▶ [EXERCISE REQUIREMENTS]:
1) In the UNA branch article, in what year was the UN Secretariat taking shape in London when the writer's father became one of its first workers?
2) List every kind of donation that the UNA branch article requests for the May 19th fundraising event.

▶ [SELECTED PASSAGE]:
━━━━━━━━━━

Through Joanna’s introduction, I was invited to talk about the Merton Branch of UNA to a group at Dundonald Congregational church at the end of February. It was part of a series of interviews they were having with people from local community groups.
I made my preparations in response to two questions in particular: why would UNA be the last organisation I’d stop subscribing to and is the United Nations still the world’s best hope for peace? My answer to the first relates to where the personal and political have converged in my life. My father was one of the first to work for the UN Secretariat when the organisation was taking shape here in London in 1945. The closest I’ve come to working for the UN was a spell as a tour guide at the New York headquarters after I graduated from High School but I have been a member of UNA — the non-governmental ‘critical friends’ of the UN — all my adult life. I belong to many single-interest organisations, among them CND of course, but I’d stick with UNA longest as its brief covers all the issues. I have great respect for single-issue activists and what they help their organisations to achieve but my natural bent is to focus on how things hang together, influence one another and are all necessary to achieve the great goals we share: a peaceful, just and sustainable world for our generations and those to come.
Yes, I do think the UN is still our best hope for achieving those goals. It’s better that 193 sovereign states meet under the UN’s roof formally and informally to talk their way to agreements on how things should be done than for the richest and most powerful to impose their will on the rest by threat or by force. The UN as an institution aspires toward something different and achieves it more often than most people realise. Our own government has a mixed record as a foundation member state, one of the five permanent members of the Security Council, and some of it we can really be proud of.
The small group meeting in the home of the church’s pastor represented a wide range of attitudes to and knowledge of the UN: some didn’t know what the Security Council and its P5 was, others were at least as well informed about international issues and the UN as I am. I guess we can all sympathise with the person who repeatedly affirmed that what the UN needs is for some heads to be knocked together. If only it were so simple!
The evening began with hymns and scripture reading which included one of my favourite passages from the prophet Micah: Chapter 4 verse 3 is about beating swords into ploughshares and not learning war any more. The same text appears in Isaiah and his name appears under the version carved into a wall facing UN headquarters. Verse 4 presents a more domestic vision, appropriate to our local meeting: “And they shall sit every man under his vine and under his fig tree and none shall make them afraid.”
We the peoples have the vision; let’s see that our governments act to make it real.
Everybody should have May 19th in their diary by now, as this is our major fundraising (and social) event of the year. We shall need help from everybody — either in the form of donations (plants, bric-à-brac, books, home produce, raffle prizes) or in the form of your time and energy (transport and kitchen volunteers, stall holders, setting up beforehand and clearing up afterwards). It doesn’t matter if you can only offer a small amount of time, it will be gratefully appreciated. Or perhaps if you are not free on the Saturday you could give a hand the preceding evening?

━━━━━━━━━━

▶ [SOURCE MATERIAL]:

K1 -0.00028 0.00048 0.00033
K2 0.00044 -0.00042 -0.00068
Cl1 0.00019 0.00018 -0.00065
Cl2 0.00035 0.00065 0.00039
Cl3 0.00000 -0.00006 -0.00112
Cl4 0.00698 0.00421 -0.00221
Cl5 0.00097 0.00003 -0.00054
Cl6 0.00014 -0.00007 0.00061
Cl7 -0.00001 0.00002 -0.00026
Cl8 -0.00045 0.00099 -0.00011
Cl9 0.00016 -0.00007 -0.00039
Cl10 0.00022 -0.00006 0.00004
Cl11 -0.00074 -0.00083 -0.00111
Cl12 -0.00069 0.00110 0.00007
Cl13 0.00289 0.00163 0.00323
Cl14 0.00004 0.00128 -0.00054
Cl15 -0.00402 0.00726 0.00429
Cl16 0.00030 -0.00003 -0.00005
Cl17 0.00074 0.00048 0.00207
Cl18 -0.00114 0.00270 -0.00140
Cl19 -0.00032 0.00256 0.00066
Cl20 -0.00056 0.00100 -0.00108
Cl21 0.00052 0.00032 0.00098
Cl22 -0.00020 -0.00147 0.00013
Cl23 -0.00249 0.00722 0.00567
Cl24 -0.00110 -0.00004 -0.00069
Cl25 0.00426 0.00320 0.00415
Cl26 0.00114 -0.00138 0.00093
Cl27 -0.00039 -0.00075 0.00078
Cl28 0.00726 0.00376 -0.00448
Cl29 0.00018 -0.00179 -0.00016
Cl30 -0.00150 0.00455 -0.00314
Cl31 -0.00052 -0.00025 -0.00058
Cl32 -0.01498 -0.05105 -0.00123

Cl32 moved by -0.00396 -0.01447 0.00000
Na1 0.00114 0.00124 0.00021
Na2 -0.00014 -0.00012 -0.00013
Na3 -0.00044 -0.00240 -0.00056
Na4 -0.00014 -0.00023 0.00116
Na5 0.00013 0.00020 -0.00152
Cu1 -0.00170 -0.00018 -0.00107
Cu2 -0.00005 -0.00167 -0.00070
Cu3 -0.00019 0.00060 0.00020
Cu4 -0.00076 -0.00031 0.00026
Li1 -0.00223 -0.00675 -0.00051
Li2 0.00090 0.00015 -0.00051
Li3 -0.00056 -0.00340 -0.00047
Li4 -0.00019 0.00013 0.00037
Li5 -0.00130 -0.00295 -0.00060
Li6 -0.00239 -0.00682 -0.00084
Li7 -0.00141 0.00021 -0.00106
Li8 0.00072 0.00257 -0.00134
Li9 0.00057 0.00180 -0.00095
Li10 -0.00119 0.00018 -0.00016
Li11 0.00023 -0.00054 0.00086
Li12 0.00130 -0.00046 -0.00091
Li13 -0.00051 0.00014 0.00073
Li14 -0.00071 0.00005 -0.00040
Li15 0.00103 -0.00030 0.00066
Li16 0.00035 -0.00045 0.00121
Li17 -0.00013 -0.00010 0.00099
Li18 0.00032 0.00046 0.00026
Li19 0.00041 0.00010 0.00031
Ag1 0.00025 0.00124 -0.00066
Ag2 0.00019 -0.00067 0.00197
K1 0.00005 0.00009 -0.00042
K2 0.00004 -0.00015 0.00092
Cl1 0.00007 0.00027 -0.00001
Cl2 0.00002 -0.00098 0.00029
Cl3 -0.00006 -0.00011 -0.00046
Cl4 -0.00713 -0.00401 0.00396
Cl5 0.00095 -0.00008 -0.00032
Cl6 0.00023 -0.00004 -0.00020
Cl7 0.00004 0.00070 -0.00016
Cl8 -0.00029 -0.00112 0.00005
Cl9 0.00032 0.00064 -0.00015
Cl10 0.00028 0.00001 -0.00020
Cl11 -0.00086 0.00007 -0.00133
Cl12 -0.00105 -0.00047 0.00006
Cl13 -0.00269 -0.00242 -0.00427
Cl14 -0.00001 0.00038 -0.00027
Cl15 0.00440 -0.00518 -0.00256
Cl16 0.00056 0.00004 -0.00106
Cl17 0.00064 -0.00105 0.00195
Cl18 0.00181 -0.00169 0.00304
Cl19 -0.00140 -0.00207 0.00070
Cl20 -0.00093 0.00015 -0.00135
Cl21 0.00078 -0.00102 0.00114
Cl22 -0.00075 0.00148 -0.00014
Cl23 0.00565 -0.00739 -0.00136
Cl24 -0.00086 -0.00117 -0.00085
Cl25 -0.00417 -0.00302 -0.00370
Cl26 0.00088 0.00050 0.00065
Cl27 -0.00074 0.00054 0.00058
Cl28 -0.00836 -0.00284 0.00367
Cl29 0.00101 0.00146 -0.00033
Cl30 0.00269 -0.00490 0.00366
Cl31 -0.00037 0.00053 -0.00048
Cl32 0.01571 0.05114 0.00207

Cl32 moved by 0.00303 0.00504 0.01380
Na1 0.00078 -0.00056 0.00032
Na2 0.00005 -0.00011 -0.00014
Na3 0.00475 -0.00124 0.01064
Na4 -0.00059 0.00003 -0.00020
Na5 0.00047 0.00106 -0.00022
Cu1 -0.00004 0.00012 0.00075
Cu2 0.00111 -0.00002 -0.00016
Cu3 0.00041 0.00016 -0.00043
Cu4 -0.00065 -0.00015 -0.00007
Li1 0.00099 0.00252 0.00285
Li2 -0.00114 0.00084 0.00093
Li3 -0.00339 0.00176 0.00541
Li4 -0.00226 0.00043 0.00085
Li5 0.00303 0.00078 0.00613
Li6 0.00075 0.00264 0.00223
Li7 -0.00028 -0.00020 0.00029
Li8 -0.00007 -0.00061 -0.00074
Li9 0.00010 -0.00088 -0.00054
Li10 0.00023 -0.00034 -0.00095
Li11 0.00151 -0.00070 -0.00032
Li12 0.00016 0.00032 0.00002
Li13 -0.00036 -0.00130 -0.00164
Li14 -0.00028 0.00012 0.00009
Li15 0.00002 0.00005 -0.00136
Li16 0.00014 -0.00043 0.00058
Li17 0.00011 -0.00014 0.00015
Li18 0.00031 0.00021 -0.00016
Li19 0.00040 -0.00007 -0.00045
Ag1 -0.00027 -0.00094 -0.00035
Ag2 -0.00050 -0.00048 -0.00042
K1 -0.00020 0.00046 -0.00045
K2 0.00051 -0.00075 -0.00115
Cl1 -0.00009 -0.00010 0.00009
Cl2 0.00008 0.00021 0.00061
Cl3 0.00010 -0.00049 -0.00001
Cl4 0.00023 -0.00010 -0.00087
Cl5 0.00081 -0.00009 0.00018
Cl6 0.00003 0.00042 0.00096
Cl7 0.00015 0.00016 0.00062
Cl8 -0.00040 0.00026 -0.00007
Cl9 -0.00028 0.00006 0.00100
Cl10 0.00019 0.00007 0.00054
Cl11 -0.00067 -0.00041 -0.00108
Cl12 -0.00053 0.00057 0.00077
Cl13 0.00393 0.00335 0.00334
Cl14 0.00007 0.00103 0.00013
Cl15 -0.00307 0.00831 0.00219
Cl16 0.00052 0.00037 0.00059
Cl17 0.00069 -0.00013 0.00131
Cl18 0.00077 -0.00121 0.00112
Cl19 -0.00051 0.00108 -0.00037
Cl20 -0.00066 0.00090 0.00008
Cl21 0.00046 -0.00020 -0.00001
Cl22 0.00300 -0.00133 -0.00067
Cl23 -0.00133 0.00557 0.00303
Cl24 -0.00115 -0.00044 -0.00029
Cl25 0.00483 0.00460 0.00332
Cl26 0.00223 -0.00098 -0.00044
Cl27 -0.00092 -0.00014 0.00051
Cl28 -0.00214 -0.00216 -0.00144
Cl29 -0.00242 0.00062 0.01144
Cl30 0.00099 -0.00273 0.00037
Cl31 0.00018 -0.00023 0.00022
Cl32 -0.01088 -0.01943 -0.04872

Cl32 moved by -0.00303 -0.00504 -0.01380
Na1 0.00095 0.00056 0.00020
Na2 0.00000 -0.00038 0.00110
Na3 -0.00452 0.00040 -0.01116
Na4 0.00042 -0.00045 0.00252
Na5 -0.00063 -0.00105 0.00010
Cu1 -0.00096 -0.00080 -0.00189
Cu2 -0.00067 -0.00046 -0.00143
Cu3 -0.00038 0.00064 0.00016
Cu4 -0.00076 -0.00055 0.00119
Li1 -0.00152 -0.00230 -0.00359
Li2 0.00088 0.00051 -0.00225
Li3 0.00407 -0.00238 -0.00669
Li4 -0.00038 0.00075 -0.00111
Li5 -0.00426 0.00008 -0.00765
Li6 -0.00183 -0.00306 -0.00404
Li7 -0.00057 -0.00040 -0.00220
Li8 0.00052 0.00101 -0.00185
Li9 0.00015 0.00069 -0.00146
Li10 -0.00079 0.00010 -0.00075
Li11 -0.00108 -0.00009 0.00176
Li12 0.00072 -0.00018 -0.00051
Li13 -0.00040 0.00144 0.00039
Li14 -0.00004 -0.00019 0.00092
Li15 0.00103 -0.00014 0.00084
Li16 0.00032 -0.00050 0.00200
Li17 -0.00036 0.00008 0.00170
Li18 0.00031 0.00032 0.00080
Li19 0.00045 0.00012 0.00109
Ag1 0.00004 0.00009 -0.00084
Ag2 0.00019 -0.00044 0.00259
K1 -0.00002 0.00011 0.00037
K2 -0.00003 0.00018 0.00138
Cl1 0.00036 0.00055 -0.00074
Cl2 0.00029 -0.00054 0.00008
Cl3 -0.00017 0.00033 -0.00157
Cl4 -0.00058 0.00020 0.00270
Cl5 0.00112 0.00003 -0.00103
Cl6 0.00035 -0.00053 -0.00055
Cl7 -0.00011 0.00055 -0.00103
Cl8 -0.00035 -0.00039 0.00001
Cl9 0.00075 0.00049 -0.00152
Cl10 0.00031 -0.00012 -0.00070
Cl11 -0.00092 -0.00036 -0.00137
Cl12 -0.00121 0.00005 -0.00064
Cl13 -0.00367 -0.00406 -0.00434
Cl14 -0.00005 0.00064 -0.00095
Cl15 0.00347 -0.00619 -0.00052
Cl16 0.00034 -0.00036 -0.00171
Cl17 0.00068 -0.00044 0.00270
Cl18 -0.00012 0.00225 0.00048
Cl19 -0.00120 -0.00058 0.00172
Cl20 -0.00082 0.00025 -0.00252
Cl21 0.00084 -0.00050 0.00213
Cl22 -0.00391 0.00131 0.00065
Cl23 0.00443 -0.00568 0.00136
Cl24 -0.00081 -0.00077 -0.00125
Cl25 -0.00478 -0.00449 -0.00287
Cl26 -0.00022 0.00011 0.00202
Cl27 -0.00021 -0.00007 0.00085
Cl28 0.00121 0.00311 0.00051
Cl29 0.00373 -0.00096 -0.01232
Cl30 0.00025 0.00229 0.00024
Cl31 -0.00107 0.00051 -0.00129
Cl32 0.01120 0.01964 0.04976
```

### The stretched cell

Its vectors, as rows in Å, are:

```
 9.8250  -0.0114   0.0003
 2.7448  10.0353  -0.0053
 2.6830   4.4395  12.2394
```

It returned this stress in GPa, positive in tension:

```
0.3638  0.0005  0.0000
0.0005  0.3656  0.0002
0.0000  0.0002  0.3647
```

So its pressure is -0.3648 GPa from the relaxed cell's 0.0001, at a volume +1.20% from it. The largest force left on an atom is 2.7 meV/Å. Its displaced cells returned these forces in eV/Å, with the shifts in Å:

```
at rest
Na1 0.00085 0.00003 0.00025
Na2 0.00001 -0.00025 0.00051
Na3 -0.00003 -0.00025 -0.00058
Na4 -0.00010 -0.00021 0.00114
Na5 -0.00009 0.00001 -0.00005
Cu1 -0.00052 -0.00034 -0.00056
Cu2 0.00018 -0.00016 -0.00074
Cu3 0.00005 0.00050 -0.00015
Cu4 -0.00069 -0.00037 0.00059
Li1 -0.00006 0.00015 -0.00013
Li2 -0.00010 0.00068 -0.00065
Li3 0.00021 -0.00030 -0.00062
Li4 -0.00116 0.00058 -0.00018
Li5 -0.00032 0.00034 -0.00050
Li6 -0.00056 -0.00029 -0.00087
Li7 -0.00039 -0.00031 -0.00095
Li8 0.00024 0.00020 -0.00126
Li9 0.00004 -0.00009 -0.00094
Li10 -0.00026 -0.00013 -0.00083
Li11 0.00015 -0.00038 0.00053
Li12 0.00045 0.00007 -0.00023
Li13 -0.00037 0.00009 -0.00058
Li14 -0.00014 -0.00005 0.00049
Li15 0.00049 -0.00002 -0.00026
Li16 0.00023 -0.00044 0.00133
Li17 -0.00015 -0.00004 0.00080
Li18 0.00031 0.00027 0.00031
Li19 0.00036 0.00006 0.00037
Ag1 -0.00009 -0.00036 -0.00056
Ag2 -0.00016 -0.00048 0.00108
K1 -0.00013 0.00027 -0.00006
K2 0.00029 -0.00023 0.00019
Cl1 0.00014 0.00021 -0.00038
Cl2 0.00019 -0.00015 0.00032
Cl3 -0.00006 -0.00006 -0.00085
Cl4 -0.00017 0.00009 0.00090
Cl5 0.00100 -0.00005 -0.00050
Cl6 0.00017 -0.00004 0.00012
Cl7 0.00002 0.00035 -0.00030
Cl8 -0.00038 -0.00006 0.00000
Cl9 0.00021 0.00024 -0.00030
Cl10 0.00022 -0.00001 -0.00011
Cl11 -0.00071 -0.00042 -0.00122
Cl12 -0.00080 0.00028 0.00006
Cl13 0.00007 -0.00042 -0.00046
Cl14 0.00005 0.00087 -0.00034
Cl15 0.00018 0.00088 0.00083
Cl16 0.00046 -0.00001 -0.00063
Cl17 0.00067 -0.00032 0.00205
Cl18 0.00011 0.00050 0.00045
Cl19 -0.00086 0.00019 0.00071
Cl20 -0.00059 0.00054 -0.00100
Cl21 0.00066 -0.00036 0.00100
Cl22 -0.00044 0.00002 0.00009
Cl23 0.00155 -0.00005 0.00222
Cl24 -0.00106 -0.00069 -0.00084
Cl25 0.00004 0.00010 0.00026
Cl26 0.00086 -0.00039 0.00093
Cl27 -0.00056 -0.00010 0.00068
Cl28 -0.00042 0.00043 -0.00039
Cl29 0.00055 -0.00018 -0.00028
Cl30 0.00060 -0.00019 0.00028
Cl31 -0.00041 0.00013 -0.00059
Cl32 0.00021 0.00009 0.00048

Na1 moved by 0.01500 -0.00002 0.00000
Na1 -0.03960 -0.00775 0.00577
Na2 0.00057 0.00117 0.00237
Na3 -0.00007 0.00099 -0.00041
Na4 -0.00137 0.00031 0.00028
Na5 -0.00025 0.00027 -0.00004
Cu1 0.00051 0.00091 -0.00164
Cu2 0.00081 -0.00061 -0.00088
Cu3 0.00462 -0.00118 0.00156
Cu4 -0.00104 -0.00185 -0.00062
Li1 -0.00121 -0.00094 -0.00013
Li2 0.00026 0.00052 -0.00055
Li3 0.00019 -0.00012 -0.00068
Li4 -0.00246 -0.00128 -0.00030
Li5 -0.00034 0.00033 -0.00062
Li6 0.00009 0.00124 0.00010
Li7 0.00136 -0.00062 -0.00183
Li8 -0.00180 0.00060 -0.00232
Li9 0.00086 -0.00028 0.00003
Li10 -0.00003 -0.00008 -0.00092
Li11 0.00060 -0.00047 0.00116
Li12 0.00050 -0.00006 -0.00037
Li13 -0.00074 -0.00003 -0.00064
Li14 0.00005 -0.00017 0.00025
Li15 0.00068 -0.00001 -0.00018
Li16 0.00128 -0.00035 0.00106
Li17 0.00012 -0.00036 0.00093
Li18 0.00030 0.00022 0.00017
Li19 0.00024 -0.00001 0.00041
Ag1 0.00385 -0.00082 0.00029
Ag2 -0.00116 -0.00132 0.00070
K1 0.00055 -0.00001 0.00004
K2 0.00256 0.00134 -0.00095
Cl1 -0.00003 0.00001 -0.00052
Cl2 0.00056 -0.00014 -0.00011
Cl3 0.00068 -0.00008 -0.00033
Cl4 0.00059 0.00000 0.00096
Cl5 0.00017 0.00055 0.00015
Cl6 0.00004 0.00027 -0.00008
Cl7 -0.00001 -0.00014 -0.00050
Cl8 -0.00053 0.00001 0.00073
Cl9 0.00017 0.00017 -0.00017
Cl10 -0.00033 0.00000 -0.00013
Cl11 -0.00116 0.00048 -0.00132
Cl12 -0.00097 0.00038 0.00009
Cl13 0.00302 0.00436 -0.00016
Cl14 0.00849 -0.00208 -0.00650
Cl15 -0.00142 0.00036 0.00073
Cl16 0.00086 -0.00013 -0.00055
Cl17 0.01070 -0.00405 -0.00429
Cl18 0.00576 0.01106 0.00003
Cl19 0.00312 -0.00045 0.00499
Cl20 0.00240 0.00069 0.00100
Cl21 -0.00034 -0.00059 0.00112
Cl22 -0.00060 -0.00055 0.00006
Cl23 0.00211 -0.00014 0.00272
Cl24 -0.00292 -0.00098 -0.00098
Cl25 -0.00005 0.00055 -0.00001
Cl26 0.00028 0.00027 0.00105
Cl27 -0.00068 -0.00011 0.00071
Cl28 -0.00067 0.00154 -0.00059
Cl29 0.00079 -0.00029 -0.00052
Cl30 0.00021 -0.00045 0.00015
Cl31 -0.00059 0.00011 -0.00018
Cl32 0.00041 -0.00025 0.00047

Na1 moved by -0.01500 0.00002 0.00000
Na1 0.04109 0.00756 -0.00515
Na2 -0.00056 -0.00165 -0.00135
Na3 0.00001 -0.00149 -0.00074
Na4 0.00116 -0.00074 0.00199
Na5 0.00007 -0.00025 -0.00007
Cu1 -0.00155 -0.00158 0.00052
Cu2 -0.00045 0.00029 -0.00060
Cu3 -0.00441 0.00214 -0.00183
Cu4 -0.00033 0.00112 0.00181
Li1 0.00109 0.00124 -0.00013
Li2 -0.00047 0.00084 -0.00075
Li3 0.00023 -0.00047 -0.00056
Li4 0.00012 0.00245 -0.00006
Li5 -0.00030 0.00035 -0.00038
Li6 -0.00120 -0.00182 -0.00185
Li7 -0.00215 0.00000 -0.00006
Li8 0.00227 -0.00020 -0.00020
Li9 -0.00078 0.00009 -0.00191
Li10 -0.00049 -0.00018 -0.00075
Li11 -0.00031 -0.00029 -0.00010
Li12 0.00040 0.00020 -0.00010
Li13 -0.00001 0.00021 -0.00053
Li14 -0.00034 0.00008 0.00073
Li15 0.00029 -0.00004 -0.00034
Li16 -0.00081 -0.00053 0.00160
Li17 -0.00042 0.00029 0.00067
Li18 0.00031 0.00031 0.00044
Li19 0.00048 0.00013 0.00034
Ag1 -0.00408 0.00011 -0.00142
Ag2 0.00083 0.00036 0.00145
K1 -0.00082 0.00055 -0.00016
K2 -0.00199 -0.00182 0.00136
Cl1 0.00032 0.00041 -0.00024
Cl2 -0.00019 -0.00016 0.00076
Cl3 -0.00081 -0.00005 -0.00138
Cl4 -0.00092 0.00018 0.00084
Cl5 0.00183 -0.00064 -0.00115
Cl6 0.00030 -0.00036 0.00031
Cl7 0.00005 0.00084 -0.00009
Cl8 -0.00023 -0.00012 -0.00074
Cl9 0.00024 0.00031 -0.00043
Cl10 0.00078 -0.00002 -0.00009
Cl11 -0.00025 -0.00132 -0.00113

━━━━━━━━━━

▶ [ANSWERS]:
1) 1945

2) Plants, bric-à-brac, books, home produce, raffle prizes